**ASSIGNMENT**
In the Python code for the ParliamentaryAPI class, what value is MAX_PAGE_SIZE set to?

Basic Implementation¶

import requests
import json
from typing import List, Dict, Optional, Generator
import time

class ParliamentaryAPI:
    BASE_URL = "https://oda.ft.dk/api"
    MAX_PAGE_SIZE = 100

    def __init__(self):
        self.session = requests.Session()
        self.session.headers.update({
            'User-Agent': 'Parliamentary-Data-Client/1.0',
            'Accept': 'application/json'
        })

    def paginate_entity(self, entity_name: str, page_size: int = 100, 
                       max_records: Optional[int] = None,
                       filter_expr: Optional[str] = None,
                       select_fields: Optional[str] = None,
                       expand_relations: Optional[str] = None,
                       order_by: Optional[str] = None) -> Generator[Dict, None, None]:
        """
        Paginate through all records of a specific entity.

        Args:
            entity_name: API entity name (e.g., 'Sag', 'Aktør')
            page_size: Records per page (1-100)
            max_records: Maximum total records to retrieve
            filter_expr: OData $filter expression
            select_fields: OData $select fields
            expand_relations: OData $expand relations
            order_by: OData $orderby expression

        Yields:
            Individual record dictionaries
        """
        page_size = min(page_size, self.MAX_PAGE_SIZE)

**PROVIDED MATERIAL**

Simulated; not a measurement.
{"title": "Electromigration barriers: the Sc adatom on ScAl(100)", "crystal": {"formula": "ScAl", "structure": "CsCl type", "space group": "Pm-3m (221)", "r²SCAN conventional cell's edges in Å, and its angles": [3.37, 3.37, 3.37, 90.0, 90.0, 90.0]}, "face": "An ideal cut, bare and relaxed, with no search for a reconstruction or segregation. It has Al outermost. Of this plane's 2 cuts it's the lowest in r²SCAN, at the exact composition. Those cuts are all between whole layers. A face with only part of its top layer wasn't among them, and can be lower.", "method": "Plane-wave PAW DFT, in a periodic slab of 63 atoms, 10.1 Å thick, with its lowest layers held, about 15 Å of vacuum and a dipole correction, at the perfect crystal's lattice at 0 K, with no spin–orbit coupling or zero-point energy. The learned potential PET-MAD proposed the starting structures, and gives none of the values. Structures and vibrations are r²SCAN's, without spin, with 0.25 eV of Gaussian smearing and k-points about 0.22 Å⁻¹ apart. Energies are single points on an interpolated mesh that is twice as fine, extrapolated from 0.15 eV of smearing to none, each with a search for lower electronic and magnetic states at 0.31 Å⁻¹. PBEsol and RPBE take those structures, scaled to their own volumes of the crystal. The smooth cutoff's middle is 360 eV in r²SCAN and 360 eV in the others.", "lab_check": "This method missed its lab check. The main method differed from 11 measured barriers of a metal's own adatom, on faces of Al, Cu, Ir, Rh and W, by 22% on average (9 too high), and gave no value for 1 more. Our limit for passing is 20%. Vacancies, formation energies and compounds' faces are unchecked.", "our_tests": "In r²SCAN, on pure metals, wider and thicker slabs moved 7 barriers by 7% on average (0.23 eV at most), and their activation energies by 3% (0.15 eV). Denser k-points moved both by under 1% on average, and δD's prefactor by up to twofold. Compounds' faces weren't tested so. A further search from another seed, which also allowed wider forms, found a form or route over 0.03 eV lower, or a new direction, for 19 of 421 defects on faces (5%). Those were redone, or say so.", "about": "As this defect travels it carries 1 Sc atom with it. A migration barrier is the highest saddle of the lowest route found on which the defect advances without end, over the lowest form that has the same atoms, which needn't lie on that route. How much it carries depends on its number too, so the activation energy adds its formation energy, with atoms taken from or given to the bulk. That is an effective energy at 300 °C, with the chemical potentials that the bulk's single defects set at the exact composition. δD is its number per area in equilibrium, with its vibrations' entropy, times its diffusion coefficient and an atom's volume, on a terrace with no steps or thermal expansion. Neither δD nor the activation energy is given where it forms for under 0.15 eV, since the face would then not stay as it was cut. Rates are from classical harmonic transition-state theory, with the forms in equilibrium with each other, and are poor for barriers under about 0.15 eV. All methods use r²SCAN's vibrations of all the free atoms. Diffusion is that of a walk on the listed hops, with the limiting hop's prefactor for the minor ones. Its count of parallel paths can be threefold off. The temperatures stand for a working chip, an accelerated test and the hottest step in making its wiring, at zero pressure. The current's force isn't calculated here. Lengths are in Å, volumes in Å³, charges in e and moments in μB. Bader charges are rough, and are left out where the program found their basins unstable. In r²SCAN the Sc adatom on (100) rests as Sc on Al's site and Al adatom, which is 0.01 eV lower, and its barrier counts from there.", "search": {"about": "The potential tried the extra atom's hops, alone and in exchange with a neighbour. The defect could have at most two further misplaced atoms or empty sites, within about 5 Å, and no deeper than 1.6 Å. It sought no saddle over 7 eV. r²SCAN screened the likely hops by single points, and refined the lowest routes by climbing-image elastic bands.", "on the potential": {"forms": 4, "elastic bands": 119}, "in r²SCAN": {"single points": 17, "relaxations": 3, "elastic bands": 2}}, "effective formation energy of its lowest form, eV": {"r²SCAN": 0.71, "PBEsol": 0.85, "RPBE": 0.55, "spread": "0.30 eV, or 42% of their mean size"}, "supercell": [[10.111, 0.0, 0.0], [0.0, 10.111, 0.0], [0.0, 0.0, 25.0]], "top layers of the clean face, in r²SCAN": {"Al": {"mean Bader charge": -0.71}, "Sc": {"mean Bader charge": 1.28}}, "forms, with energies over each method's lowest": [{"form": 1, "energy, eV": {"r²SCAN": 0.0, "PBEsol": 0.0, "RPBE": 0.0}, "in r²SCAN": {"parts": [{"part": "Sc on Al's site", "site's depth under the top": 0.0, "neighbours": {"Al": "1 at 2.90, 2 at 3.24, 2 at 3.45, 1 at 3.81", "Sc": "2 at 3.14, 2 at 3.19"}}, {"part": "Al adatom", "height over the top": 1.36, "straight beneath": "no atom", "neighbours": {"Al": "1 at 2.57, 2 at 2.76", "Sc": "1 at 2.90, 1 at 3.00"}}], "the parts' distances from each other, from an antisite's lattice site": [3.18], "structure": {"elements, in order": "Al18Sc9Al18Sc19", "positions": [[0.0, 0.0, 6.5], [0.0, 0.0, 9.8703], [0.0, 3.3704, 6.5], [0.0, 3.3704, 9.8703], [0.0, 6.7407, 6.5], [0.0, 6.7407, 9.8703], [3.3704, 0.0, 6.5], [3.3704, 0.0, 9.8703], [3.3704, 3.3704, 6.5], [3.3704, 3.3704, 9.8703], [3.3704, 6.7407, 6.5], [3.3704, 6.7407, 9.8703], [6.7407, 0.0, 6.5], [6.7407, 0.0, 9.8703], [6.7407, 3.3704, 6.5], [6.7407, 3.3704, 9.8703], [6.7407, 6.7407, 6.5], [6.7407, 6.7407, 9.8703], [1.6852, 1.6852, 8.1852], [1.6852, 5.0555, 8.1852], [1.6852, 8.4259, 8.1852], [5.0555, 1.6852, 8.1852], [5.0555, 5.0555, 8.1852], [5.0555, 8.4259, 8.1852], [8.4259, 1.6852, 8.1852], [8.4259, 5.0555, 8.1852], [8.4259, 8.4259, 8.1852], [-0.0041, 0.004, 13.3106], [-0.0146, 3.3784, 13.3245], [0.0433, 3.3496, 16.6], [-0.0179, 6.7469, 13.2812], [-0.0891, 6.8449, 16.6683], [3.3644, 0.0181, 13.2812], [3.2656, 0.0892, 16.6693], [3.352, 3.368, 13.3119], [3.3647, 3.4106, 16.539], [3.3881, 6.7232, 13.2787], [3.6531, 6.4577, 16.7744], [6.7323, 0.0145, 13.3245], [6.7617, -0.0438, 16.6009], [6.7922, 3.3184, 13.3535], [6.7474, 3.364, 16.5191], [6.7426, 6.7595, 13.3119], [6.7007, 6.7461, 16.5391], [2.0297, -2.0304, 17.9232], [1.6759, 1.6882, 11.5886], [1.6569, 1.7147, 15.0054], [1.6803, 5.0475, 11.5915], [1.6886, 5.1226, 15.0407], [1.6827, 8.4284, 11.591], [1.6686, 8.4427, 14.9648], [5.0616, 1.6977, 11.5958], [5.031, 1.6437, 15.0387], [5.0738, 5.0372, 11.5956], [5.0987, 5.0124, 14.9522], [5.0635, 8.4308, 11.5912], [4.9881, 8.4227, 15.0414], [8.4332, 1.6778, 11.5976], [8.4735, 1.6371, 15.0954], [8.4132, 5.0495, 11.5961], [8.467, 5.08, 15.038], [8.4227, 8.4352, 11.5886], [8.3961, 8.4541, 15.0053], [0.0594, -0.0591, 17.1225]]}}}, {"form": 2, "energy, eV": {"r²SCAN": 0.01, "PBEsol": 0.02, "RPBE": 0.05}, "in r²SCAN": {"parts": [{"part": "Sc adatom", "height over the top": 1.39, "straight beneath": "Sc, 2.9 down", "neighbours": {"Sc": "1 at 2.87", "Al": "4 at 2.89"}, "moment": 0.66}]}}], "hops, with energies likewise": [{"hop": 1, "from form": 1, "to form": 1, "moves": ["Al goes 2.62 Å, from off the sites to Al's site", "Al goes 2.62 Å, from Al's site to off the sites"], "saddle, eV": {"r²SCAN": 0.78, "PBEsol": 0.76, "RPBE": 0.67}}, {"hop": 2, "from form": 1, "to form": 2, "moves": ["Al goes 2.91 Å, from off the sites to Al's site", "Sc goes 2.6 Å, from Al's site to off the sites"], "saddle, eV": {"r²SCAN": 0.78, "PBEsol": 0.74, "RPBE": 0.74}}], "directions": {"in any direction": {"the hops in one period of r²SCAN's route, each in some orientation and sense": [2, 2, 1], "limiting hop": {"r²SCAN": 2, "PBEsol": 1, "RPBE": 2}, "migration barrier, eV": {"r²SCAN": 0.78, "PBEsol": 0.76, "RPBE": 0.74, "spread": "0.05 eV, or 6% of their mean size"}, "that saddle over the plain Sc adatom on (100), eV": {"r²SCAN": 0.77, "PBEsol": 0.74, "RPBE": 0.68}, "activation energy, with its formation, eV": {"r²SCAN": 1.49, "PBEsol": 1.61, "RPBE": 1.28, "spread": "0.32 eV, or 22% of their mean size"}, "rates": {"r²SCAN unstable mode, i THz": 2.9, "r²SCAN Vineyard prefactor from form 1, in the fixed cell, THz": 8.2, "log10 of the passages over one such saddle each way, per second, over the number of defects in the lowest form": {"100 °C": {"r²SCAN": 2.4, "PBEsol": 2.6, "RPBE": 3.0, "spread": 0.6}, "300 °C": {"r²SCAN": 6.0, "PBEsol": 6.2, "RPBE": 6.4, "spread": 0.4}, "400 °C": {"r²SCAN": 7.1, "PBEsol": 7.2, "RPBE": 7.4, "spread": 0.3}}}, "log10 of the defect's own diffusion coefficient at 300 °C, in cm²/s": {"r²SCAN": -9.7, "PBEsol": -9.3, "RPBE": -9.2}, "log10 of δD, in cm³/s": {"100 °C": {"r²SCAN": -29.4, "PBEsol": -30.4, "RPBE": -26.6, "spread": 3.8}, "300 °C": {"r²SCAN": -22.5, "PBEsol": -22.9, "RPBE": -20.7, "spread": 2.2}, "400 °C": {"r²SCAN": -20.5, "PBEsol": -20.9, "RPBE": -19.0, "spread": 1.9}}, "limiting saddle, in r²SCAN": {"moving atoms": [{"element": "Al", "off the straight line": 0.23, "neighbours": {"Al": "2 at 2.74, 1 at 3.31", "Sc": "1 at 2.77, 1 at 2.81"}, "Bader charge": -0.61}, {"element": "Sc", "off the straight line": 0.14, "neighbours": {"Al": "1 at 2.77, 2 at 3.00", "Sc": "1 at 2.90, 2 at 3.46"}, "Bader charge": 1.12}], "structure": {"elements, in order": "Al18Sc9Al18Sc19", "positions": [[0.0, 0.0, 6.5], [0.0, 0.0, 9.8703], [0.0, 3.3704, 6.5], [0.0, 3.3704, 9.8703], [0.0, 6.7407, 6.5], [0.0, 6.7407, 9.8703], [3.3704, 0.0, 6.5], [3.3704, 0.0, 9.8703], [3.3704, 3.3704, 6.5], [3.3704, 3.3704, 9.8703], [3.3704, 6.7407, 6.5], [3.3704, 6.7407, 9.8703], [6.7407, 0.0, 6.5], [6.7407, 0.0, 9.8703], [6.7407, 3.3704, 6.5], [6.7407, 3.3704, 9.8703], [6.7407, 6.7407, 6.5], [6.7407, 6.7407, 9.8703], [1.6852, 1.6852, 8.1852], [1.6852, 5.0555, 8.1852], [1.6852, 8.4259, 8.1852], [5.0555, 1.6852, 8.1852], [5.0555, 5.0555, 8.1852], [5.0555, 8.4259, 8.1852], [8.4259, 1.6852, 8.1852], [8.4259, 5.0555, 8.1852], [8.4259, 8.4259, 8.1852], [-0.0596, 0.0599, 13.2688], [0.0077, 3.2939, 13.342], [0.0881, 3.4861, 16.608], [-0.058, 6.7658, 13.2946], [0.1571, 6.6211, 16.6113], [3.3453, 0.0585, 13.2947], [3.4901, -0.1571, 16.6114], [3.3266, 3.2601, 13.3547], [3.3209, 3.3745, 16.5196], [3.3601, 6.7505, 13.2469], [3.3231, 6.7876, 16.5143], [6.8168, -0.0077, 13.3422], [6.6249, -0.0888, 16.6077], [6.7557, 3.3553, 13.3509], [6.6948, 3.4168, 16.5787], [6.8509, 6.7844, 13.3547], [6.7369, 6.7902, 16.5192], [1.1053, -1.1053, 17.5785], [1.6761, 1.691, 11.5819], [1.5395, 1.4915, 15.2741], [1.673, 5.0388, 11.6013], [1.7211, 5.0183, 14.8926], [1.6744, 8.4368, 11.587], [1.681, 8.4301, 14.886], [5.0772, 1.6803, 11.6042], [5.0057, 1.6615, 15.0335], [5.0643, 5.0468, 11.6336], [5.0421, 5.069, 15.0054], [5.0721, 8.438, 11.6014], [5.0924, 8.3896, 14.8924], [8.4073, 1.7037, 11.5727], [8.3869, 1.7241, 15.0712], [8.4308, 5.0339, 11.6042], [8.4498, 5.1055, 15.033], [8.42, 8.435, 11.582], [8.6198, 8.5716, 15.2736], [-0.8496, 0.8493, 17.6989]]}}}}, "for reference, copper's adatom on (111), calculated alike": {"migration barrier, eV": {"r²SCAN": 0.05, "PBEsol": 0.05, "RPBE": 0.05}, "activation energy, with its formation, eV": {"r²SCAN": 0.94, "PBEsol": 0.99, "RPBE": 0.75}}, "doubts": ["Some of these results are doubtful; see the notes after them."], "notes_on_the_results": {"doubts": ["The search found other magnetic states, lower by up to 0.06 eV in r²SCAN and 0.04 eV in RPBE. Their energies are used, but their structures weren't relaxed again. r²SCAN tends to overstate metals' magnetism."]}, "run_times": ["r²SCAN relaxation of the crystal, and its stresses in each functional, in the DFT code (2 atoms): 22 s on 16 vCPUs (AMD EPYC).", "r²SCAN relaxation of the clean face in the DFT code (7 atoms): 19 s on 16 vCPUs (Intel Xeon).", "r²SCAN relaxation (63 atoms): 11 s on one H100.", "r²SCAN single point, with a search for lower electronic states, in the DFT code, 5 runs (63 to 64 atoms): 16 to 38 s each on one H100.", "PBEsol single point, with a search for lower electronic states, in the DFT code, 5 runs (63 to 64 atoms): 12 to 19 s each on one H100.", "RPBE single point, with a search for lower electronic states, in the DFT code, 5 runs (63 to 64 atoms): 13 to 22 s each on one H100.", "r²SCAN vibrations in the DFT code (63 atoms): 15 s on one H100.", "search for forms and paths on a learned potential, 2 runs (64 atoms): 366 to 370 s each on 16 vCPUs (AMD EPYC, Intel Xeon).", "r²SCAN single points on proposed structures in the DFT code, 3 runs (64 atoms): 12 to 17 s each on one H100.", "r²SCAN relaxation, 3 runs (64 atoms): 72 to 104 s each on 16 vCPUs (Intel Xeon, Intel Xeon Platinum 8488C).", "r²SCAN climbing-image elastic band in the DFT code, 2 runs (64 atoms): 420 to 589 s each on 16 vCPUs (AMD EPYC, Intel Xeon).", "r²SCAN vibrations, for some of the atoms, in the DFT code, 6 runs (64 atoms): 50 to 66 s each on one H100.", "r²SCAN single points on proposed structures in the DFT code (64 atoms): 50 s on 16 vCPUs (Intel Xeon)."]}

**OUTPUT BELOW**
100